I seriously cannot stop watching this movie. Anthony Edwards is amazing in his small role – pure detective detection, looking the riddle in the eye and knowing there is no solution, keeping the frustration trained in his irises. The San Francisco skyline is straight from the 1970s. Wow! Computers, huhn? Opening sequence begs the question: why must we keep looking for the dark side of Donavan, the poor Hurdy Gurdy bananapeel smoker? (Just ask either Country Joe or the rolly-polly Fishheads!) A little less exposition (involving Downey Jr. who is a GREAT actor and thus tremendously distracting – as much so as the aquamarine cocktails he shares prematurely w/ our flea-on-the-back-of-detection neuter, Jake G) and this movie might just have risen Mr. Fincher into the ranks of the very greatest. The light and production design do way more work here than the storyboard, for the first time in a Fincher (this is the man who built Panic Room on his Power Book before he ever even quarantined the poor actors). The melodrama is entirely overdone but refreshing from a man from whom we normally expect teenage kicks and sagging pricks. This is at least a much better film than Spike Lee’s hilariously stupid Son of Sam Italian-hate-on (part __ in his wild assault on all Italian Americans – although thankfully SpikeTV didn’t get to rub ice on any nipples in that shit).
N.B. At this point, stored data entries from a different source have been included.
DFT results

Q: What does DFT-HSE06 give for CoW2 in Cmcm, No. 63?
A: The D(E) averaged from about 0.2 eV below to about 0.2 eV above EF is 0.403 states/eV per atom.

Q: What does DFT-r2SCAN give for chromium monosilicide (CrSi) in P213, No. 198 (+1.5% equibiaxial strain in (110))?
A: The V/N is 12.1 Å^3/atom.
As measured, unstrained CrSi (P213) has a volume of 12.33 Å³/atom (diffraction).

Q: What does PBEsol+DMFT give for PdNi2B in Cmcm?
A: The max. long-lived d moment (PM state) is 0.086 μ_B, the largest equal-time local magnetic moment of any d shell is 1.033 μ_B and the ratio of the quasiparticle effective mass to the band mass is 1.374.

Q: What does vdW-DF2 give for Co7Ti in P-6m2, No. 187 (remark: doubtful)?
A: The D(E) averaged from about 0.2 eV below to about 0.2 eV above EF is 1.077 states/eV per atom, the DOS spin polarization near EF is -62.70 % and the maximum spin magnetic moment on a single atom is 1.514 μ_B.

Task: estimate the PET-MAD-S 1.6+D3(BJ) (machine-learned potential) result for Mo3S2Te4 in P3m1, No. 156 (at a pressure of 4.5 GPa).
Answer: V/N 21.1 Å^3/atom

Task: estimate the HISS+SOC result for Pt6GaGe in I-42m (-0.8% biaxial strain in the (001) plane).
Answer: calculated band-gap energy 0.00 eV

Task: estimate the DFT-PBEsol result for BNT (NaBiTi2O6) in C2/c, No. 15.
Answer: hole eff. mass (directional harmonic avg.) 3.444 mₑ, Hill-averaged shear modulus GH 22.11 GPa, Hill-averaged Young's modulus 58.33 GPa, Voigt-Reuss-Hill Poisson ratio ν_VRH 0.319 and longitudinal sound speed in the polycrystalline material 4.259 km/s

Task: estimate the DFT-r2SCAN result for Pb3Y2MoO9 in P-3m1.
Answer: formation energy per atom -2.34 eV/atom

Q: What does r²SCAN give for LiYPb in P-6m2?
A: The unscreened plasma frequency ωp from the r²SCAN functional is 2.12 eV, the r2SCAN resistivity of a square wire of width 8 nm at 300 K is 98.4 micro-ohm cm, the Ziman resistivity ρe-ph at T = 77 K (r²SCAN) is 13.67 micro-ohm cm, the phonon-limited (1/ρ)(dρ/dT) at T = 300 K is 0.35 % per K, the Drude relaxation time at 300 K (r2SCAN) is 16.2 fs and the ratio of the largest to the smallest principal resistivity calculated with r2SCAN is 1.77.

Q: What does r²SCAN give for NaCuSe in P4/nmm, tetragonal?
A: The dimensionless Fröhlich parameter α (electrons) is 0.62, the electron Fröhlich polaron binding energy E_pol is 13.5 meV, the hole Fröhlich coupling constant α is 1.59, the hole Fröhlich polaron binding energy E_pol is 35.1 meV, the ⟨ħω_LO⟩ is 21 meV and the ε∞ (polaron model input) is 7.17.

Q: What does rev-vdW-DF2 give for Rb2Cu2GeS4 in C222, orthorhombic?
A: The crystallographic density Dx is 4.14 g/cm³ and the signed distance to the hull of all other phases (positive above) is 44 meV atom⁻¹.

Task: estimate the r²SCAN+rVV10, for the best-conducting or the mean polarisation result for KAuC3 in P-3m1, trigonal.
Answer: Epl of the lowest plasmon mode (best-conducting or average polarization) 1.68 eV

Q: What does r²SCAN give for Mg4Hg2In2Te in I4/mmm, tetragonal?
A: The ΔHf is -0.20 eV/atom.

Q: What does r²SCAN give for Pb4AlSb3O13 in R3m, rhombohedral?
A: The m*_DOS,e is 0.29 m_e, the smallest principal value of the conduction-band effective mass tensor is 0.28 m_e, the m*e along the heaviest axis is 0.30 m_e, the energy of the next band above the CBM at the same k-point, relative to the CBM is 1.42 eV, the hole DOS mass is 10.04 m_e and the smallest principal effective mass of holes is 1.91 m_e.

Task: estimate the r²SCAN result for NaAgSc2S4 in R-3m, rhombohedral.
Answer: V/N 19.8 A^3/atom

Q: What does r²SCAN, for the best-conducting or the mean polarisation give for LiTiPd2 in Fm-3m (remark: above a zero of ε1 at 1.54 eV that is too damped to count)?
A: The Epl of the lowest plasmon mode (best-conducting or average polarization) is 9.29 eV.

Task: estimate the r²SCAN+rVV10 result for Tl2NiSiS4 in I4/mcm, tetragonal.
Answer: ΔHf -0.60 eV/atom

Task: estimate the rev-vdW-DF2 result for Cs2Au2Cl5 in Cmmm, orthorhombic.
Answer: magnetization M 0.00 μB per atom

Task: estimate the HSE result for Na2TiO3 in Imm2, orthorhombic.
Answer: magnetization M 0.00 μB per atom

Task: estimate the r²SCAN result for KNbMoO6 in Pmn2_1, orthorhombic.
Answer: crystallographic density Dx 4.18 g/cm³ and atomisation energy per atom 5.78 eV/atom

Calculated properties

- ordered Cd$_{0.75}$Zn$_{0.25}$S in P-43m, cubic: r2SCAN total magnetic moment per atom 0.00 μB per atom
- NdInSb$_{2}$ in C222$_{1}$, orthorhombic: r2SCAN+rVV10 (remark: 4f moments left out) total magnetic moment per atom 0.00 μB per atom
- NaO$_{3}$ in Imm2, orthorhombic: PBE total magnetic moment per atom 0.00 μB per atom
- Cs$_{2}$NaInSb$_{2}$ in Ibam, orthorhombic: PBE total magnetic moment per atom 0.00 μB per atom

Simulation summary

hybrid DFT (HSE06) gives In2Pd4SnSbBi2 (No. 8) a density of states N(E) averaged over approximately EF ± 0.4 eV of 0.323 states/eV per atom and a mixing enthalpy with respect to C2/m InPd2SnBi and C2/m InPd2SbBi of 0.629 meV/atom.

Compound  Case  Method  Remark  Log10 of the net rate per site in s⁻¹, ignoring competing reactions (150 °C)  Log10 of the net rate per site in s⁻¹, ignoring competing reactions (250 °C)  Log10 of the net rate per site in s⁻¹, ignoring competing reactions (350 °C)  Log10 of the net rate per site in s⁻¹, ignoring competing reactions (450 °C)
a-SiO2 (OH coverage 4.1 nm⁻²) after O-H(surf) + Ru(PhEt)(Et-chd)(g) → O-Ru(PhEt)(Et-chd·H)(surf)  reaction Ru(PhEt)(Et-chd·H)* + H2 → RuH(PhEt)(Et-chd·H)* + H* (with that H on an atom that held the fragment), 10 Pa gas pressure, 1.45 nm² cell  transition-state theory on HSE06-D3(BJ)//r²SCAN+rVV10  not checked against measurements; a by-product's leaving isn't counted; a lower path may exist; a product has no bond to the surface, and might desorb; one patch of a glass that a learned potential made; other bonds change too; the precursor's own reaction is doubtful; the product can fall back, so it assumes a further step that takes 1 s; the saddle may be that of another motion; the slab has a lower form; with estimated vibrations  -4.1  -5.1  -5.9  -6.5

a-InGaZnO₄ model prepared by cooling at 270 K/ps, O atom (bonded to 2 Ga and 1 Zn; 2.82 Å from the defect) at interstitial H (charge -1; as H on metal; nearest metals Ga at 1.7 Å, In at 2.0 Å, In at 2.7 Å, Ga at 3.1 Å and Ga at 3.1 Å) by r²SCAN (remark: not checked against measurements; a learned potential made the glass; usually not the lowest form at this charge; without the cell's charged background, about 0.2 eV higher per unit of positive charge; with the core hole its sign may differ) -> O 1s binding energy shift without final-state effects, relative to the O average in the defect-free film 0.10 eV, change in the atom's initial-state O 1s binding energy on introducing the defect 0.03 eV
In-Ga-Zn oxide (amorphous, 2:1:1 metal atomic ratio), O atom (of a hydroxyl; neighbours In at 2.17 Å (which has 5 O), In at 2.29 Å (6 O), In at 2.37 Å (6 O); H at 0.986 Å; 0.99 Å from the defect) at interstitial H (charge +1; as a hydroxyl; nearest metals In at 2.5 Å, Ga at 2.7 Å, In at 2.7 Å, In at 2.8 Å and In at 3.1 Å) by r²SCAN (remark: not checked against measurements; a learned potential made the glass; without the cell's charged background, about 0.2 eV higher per unit of positive charge; with the core hole its sign may differ) -> O 1s binding energy shift without final-state effects, relative to the O average in the defect-free film 1.07 eV, change in the atom's initial-state O 1s binding energy on introducing the defect 1.43 eV
In-Ga-Zn oxide (amorphous, 10:1:1 metal atomic ratio), O atom (bonded to 3 In; 3.71 Å from the defect) at an O vacancy (charge 0; the missing O was bonded to 3 In; nearest metals In at 1.8 Å, In at 1.8 Å, In at 3.0 Å, In at 3.2 Å and In at 3.5 Å) by r²SCAN (remark: not checked against measurements; a learned potential made the glass; with the core hole its sign may differ) -> O 1s binding energy shift without final-state effects, relative to the O average in the defect-free film -0.04 eV, change in the atom's initial-state O 1s binding energy on introducing the defect -0.15 eV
## Aurivillius-phase SrBi$_2$Ta$_2$O$_9$ in Cmc2$_1$
r2SCAN results
bulk elastic modulus: 87 GPa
| Crystal | Space group | Case | measured | Theory | Remark | Volume [Å³/atom] |
|---|---|---|---|---|---|---|
| C$_{15}$Bi$_{2}$O$_{15}$W$_{3}$ | P-1 | at 1.5 gigapascals | C15Bi2O15W3 (P-1) at ambient pressure: volume = 17.61 Å³/atom (diffraction) | DFT (LDA) | doubtful: the cell isn't fully relaxed | 14.1 |
| SrCd$_{2}$P$_{2}$ | P-3m1 | - | - | DFT-PBEsol | - | 23.2 |
| Fe9Ge | C2/m | spins ferromagnetic | - | DFT-PBEsol | - | 11.2 |
| monoclinic indium niobate | - | uniaxial strain ε = +0.8% along [100] | unstrained InNbO4 (P2/c): volume = 11.96 Å³/atom (diffraction) | MACE-MPA-0 (machine-learned potential) | - | 12.7 |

According to PBE, Al2Ga2NAs3 (C2) has a mh* (harmonic average over directions) of 0.124 m_e and an energy of mixing ΔE_mix (reference states: Ga4NAs3 and Al4NAs3, both in space group I-42m) of -1.486 meV/atom.

At the PBE level, BaCaZnN2 (Cmcm) shows a mh* (harmonic average over directions) of 0.872 m_e and a highest Gamma-point phonon wavenumber of the calculated cell of 659.2 cm^-1.

According to PBEsol, BaPbHf2O6 (P4/mmm) (remark: doubtful) has a mh* (harmonic average over directions) of 0.558 m_e.

According to r2SCAN+D3(BJ)-ATM, NbMoReS6 (Cm) has a mh* (harmonic average over directions) of 0.887 m_e, a G_VRH of 36.04 GPa, a VRH Young's modulus of 88.43 GPa and a ν (Hill average) of 0.227.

GaBNAs [P-6m2, no. 187] by PBE+D3(BJ) → heat of formation 0.20 eV/atom
Zn5Cd3O8 [Pm, no. 6] by DFT (PBE) → heat of formation -1.23 eV/atom
Pb2GeSiO8 [Pmmm, no. 47] by r2SCAN+rVV10 (remark: doubtful: it includes the strain energy of another functional's geometry) → heat of formation -1.46 eV/atom
Hf4ZrCN4 [R3m] by DFT (PBEsol) (remark: doubtful: it includes the strain energy of another functional's geometry) → heat of formation -1.88 eV/atom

According to r²SCAN, a neutral vacant strontium site (VSr) (site 1 of 2) in Sr8Sb5Te [I-4] (28-site supercell) has an average DOS within approximately ±0.4 eV of the Fermi level of 0.650 states/eV per atom. According to TM, a neutral Al-on-Sc antisite in ScTiAl6 [P4/mmm] (32-atom cell) has an average DOS within approximately ±0.4 eV of the Fermi level of 0.437 states/eV per atom. According to OFR2, CaSr3Ni [Fmm2] has an average DOS within approximately ±0.4 eV of the Fermi level of 0.718 states/eV per atom. According to HSE, Zr2Ti3V3N4 [Pm] has an average DOS within approximately ±0.4 eV of the Fermi level of 0.382 states/eV per atom. According to SCAN+rVV10, a tungsten-on-hafnium substitution (WHf) in ordered Hf0.5Ti0.5Ga [P4/mmm] (substitution level 1/8) has an average DOS within approximately ±0.4 eV of the Fermi level of 0.566 states/eV per atom. At the GGA-PBEsol level, MgIrPtZn [F-43m] shows an average DOS within approximately ±0.4 eV of the Fermi level of 0.295 states/eV per atom. At the optB88-vdW level, RuAg6Pd2 [Immm] shows an average DOS within approximately ±0.4 eV of the Fermi level of 0.695 states/eV per atom, a DOS spin polarization near EF of -42.14 % and a maximum site-projected spin moment of 1.405 μ_B. According to HSE, HfNbNi2Si4 [P4mm] has an average DOS within approximately ±0.4 eV of the Fermi level of 0.231 states/eV per atom and a DOS spin polarization near EF of 6.27 %.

- [Ru(CH4N2S)(H2O)5]³⁺(aq), octahedral, doublet, ligand bound by 1 S; ligand, in any protonation state: thiourea: B3LYP-D4/C-PCM with no outer waters largest harmonic vibrational wave number ν̃ 3789 cm-1
- Langmuir–Hinshelwood step H2O* + Cl* → HCl* + OH* on the Al-terminated (110) face of γ-TiAl: harmonic transition-state theory on rev-vdW-DF2 (remark: this method missed its lab check on barriers) log10 of the reverse reaction rate per site in s⁻¹ at unit coverages and 300 °C 10.5
- hydroxylated m-HfO2(-111) slab with 2.3 singly coordinated and 2.3 bridge-bonded OH groups per nm² of surface, Cl atom (in Cl3Zr; bonded to Zr, and to Hf of the surface; one of 2 alike) of reacted ZrCl4 (split into Cl3Zr (on Hf and O) and Cl (on Hf)), 0.76 nm⁻² coverage: HSE06 ΔSCF on r2SCAN+rVV10 geometries (remark: not checked against measurements; other products may be lower) Cl 2p3/2 core-level shift with respect to Zr-bound Cl in gaseous ZrCl4 -2.22 eV
- zincblende Si0.5Ge0.5, interstitial C atom (C_i), an ordered alloy, charge +1, C2v symmetry, local vibrational mode: the 2nd highest of 4, mainly a stretch of Ge-C: RPBE at r2SCAN's lattice vibrational wavenumber in the harmonic approximation using a cell with 64 sites and a single k point 682 cm-1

Calculated properties

NbMo3 (space group P4/mmm) was studied in PBEsol, where its near-Fermi-level density of states (DOS, window half-width ≈ 0.2 eV) equals 0.500 states/eV per atom, its Fermi-surface average of vF equals 7.302 10⁵ m/s, its GH equals 112.5 GPa, its E_Hill equals 294.4 GPa, its elastic stiffness coefficient c11 equals 399.6 GPa and its elastic stiffness coefficient c12 equals 218.1 GPa.
ScPdNiIn (space group F-43m) was studied in LDA, where its near-Fermi-level density of states (DOS, window half-width ≈ 0.2 eV) equals 0.541 states/eV per atom and its Fermi-surface average of vF equals 5.591 10⁵ m/s.
LaNi2P2 (space group I4/mmm) was studied in PBEsol+SOC, where its near-Fermi-level density of states (DOS, window half-width ≈ 0.2 eV) equals 0.415 states/eV per atom.
Within OFR2, Cu2Sc (space group No. 191) (lattice fixed to that of ScZn2) is found to have a near-Fermi-level density of states (DOS, window half-width ≈ 0.2 eV) of 0.722 states/eV per atom and a Fermi-surface average of vF of 4.370 10⁵ m/s.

Once again, this film is about light, set design, and temporally complex time-image storytelling. Hitchcock would have loved this film. However! Hitchcock would also have forgotten about this film after a single brandy and a dispiriting phonecall. It is, after all is said and done, the only Fincher what breathes, though.

3 comments:

pcd said...

I agree that Zodiac has been his best film in years. It didn't surpass Se7en or its goofy, yet unflinching follow-up, The Game (1997), with Michael Douglas as a human eyelash in need of a spiritual wipe/blink.

Zodiac was grand, gorgeous filmmaking. So good that you tolerate Gyllenhall's stargazing shoegum histrionics for 45 FUCKING MIUNUTES. Major hit-and-miss. First two acts were well done. Aside from time-lapse montage and Ruffalo/Edwards central line, I liked the yellowcab death scene.

Wonderful that picked up on Donovan. Chilling ending, too.

Cowberry Filmflam said...

The Game was definitely my previous favorite and might be again someday. I don't have my own copy so I haven't had a chance to revisit it over and over like some – you know – masochistic cartoonist neuter obsessive. The endings of both Se7en and The Game (and Fight Club) were also amazing. He does know how to pull those out of his top hat, to be sure. I also will never get Morgan Freeman and the metronome out of my head, that was brilliant. It just strikes me that Zodiac is the submarine best calibrated for repeated submersions because it is a felt project (impressionist, even) instead of one that’s been felt up.

pcd said...

that's so funny that we both re-watch the same movies repeatedly. I remember after Life Aquatic came out on the Criterion 2-disc we both watched it for a week straight as well. Zodiac I stole from the internet, but watched it seven or eight times that first week.

Just saw The Station Agent, this gentle fist of a fish-out-of-water comedy. Watched that repeatedly too.